As mentioned, this process should be completed after every use of your gun. Keeping the tank on the gun will keep a consistent build-up of pressure which can be hard on the gun and the tank. The pressure can create a leak, which is what we are trying to fix in the first place!
If you have an On/Off ASA with the bleed or purge feature, you can simply turn off the tank and remove it. This advanced technology is much easier on your equipment and prevents damage associated with constant tank removal.
Checking For A Paintball Gun Leak
Sometimes you may not know that CO2 is leaking from your paintball gun because it is releasing at a slow and faint rate. Periodically checking for leaks will make sure your gun is operating properly and you are not losing gas unnecessarily.
There are two main ways to check for leaks:
- Listen for escaping air: In a quiet environment, you should be able to identify where escaping air is coming from. There should be a hissing sound or what it would sound like if air was being let out of a pumped ball or another pressurized air environment.
- Bubble test: You can also put a little bit of soapy water on areas that could possibly leak. If bubbles start to appear around the area, then this suggests a leak. Larger bubbles mean larger leaks.
You should definitely run your gun through these tests after an accident or mishandling of your gun. These are the times when your gun would be most susceptible to leaks. Checking for leaks before it is obvious that they are happening is a good strategy in gun maintenance and care.
Keeping Your Paintball Gun Free From Leaks
We’ve discussed that paintball gun leaks are often caused by faulty O-rings, broken cup seals, and air source adapter (ASA) damages. You can easily replace all of these when they deteriorate or become damaged, stopping both leaks and the wasting of CO2 gas. Replacement is the most effective fix for CO2 leaks in paintball guns.
There are measures you should take to prevent the need for these replacements in the first place. Proper paintball gun care and maintenance will prevent damages to these pieces.
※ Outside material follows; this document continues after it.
Calculated properties

LAK on r²SCAN geometries predicts that a Zn atom (with a share of the trapped electrons; neighbours O at 1.92, 1.95 and 2.41 Å; nearest metal Ga at 2.57 Å; 1.67 Å from the defect) at an O vacancy (charge 0; the missing O was bonded to 1 In, 2 Ga and 1 Zn; nearest metals Zn at 1.7 Å, Ga at 1.8 Å, Ga at 1.9 Å, In at 2.5 Å and Zn at 3.7 Å) in amorphous InGaZnO4 of low density (5.24 g/cm³) (remark: such values missed their lab check; a learned potential made the glass) has a QCC C_Q for Zn-67 of 38.2 MHz and a ηQ of 0.22.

Making sure you keep the O-rings well lubricated, carefully removing the tank from the air source adapter, and removing the tank after every use are necessary for proper functioning.
Beyond this, there are a couple of key things to remember when taking care of your paintball gun:
- After removing the CO2 tank from the gun, keep it in a cool space away from heat or sun.
- Put the cap back on the CO2 tank to avoid damage to the threading on the cap.
- Clean the paintball gun from paint debris, oil, and dirt. This will keep the gun from developing build-up, especially in areas that require tightening and sealing. You can do this with just a wet towel and then dry.
- You should oil the O-rings and bolts after every use to prevent rust.
Participating in paintball is a fun and competitive activity to play with your friends. You want to make sure that your equipment can fire the most efficiently, and this means no leaks! Keeping these precautions and fixes in mind will allow you to keep your gun in top condition and enjoy even more time spent at the field instead of on the sidelines!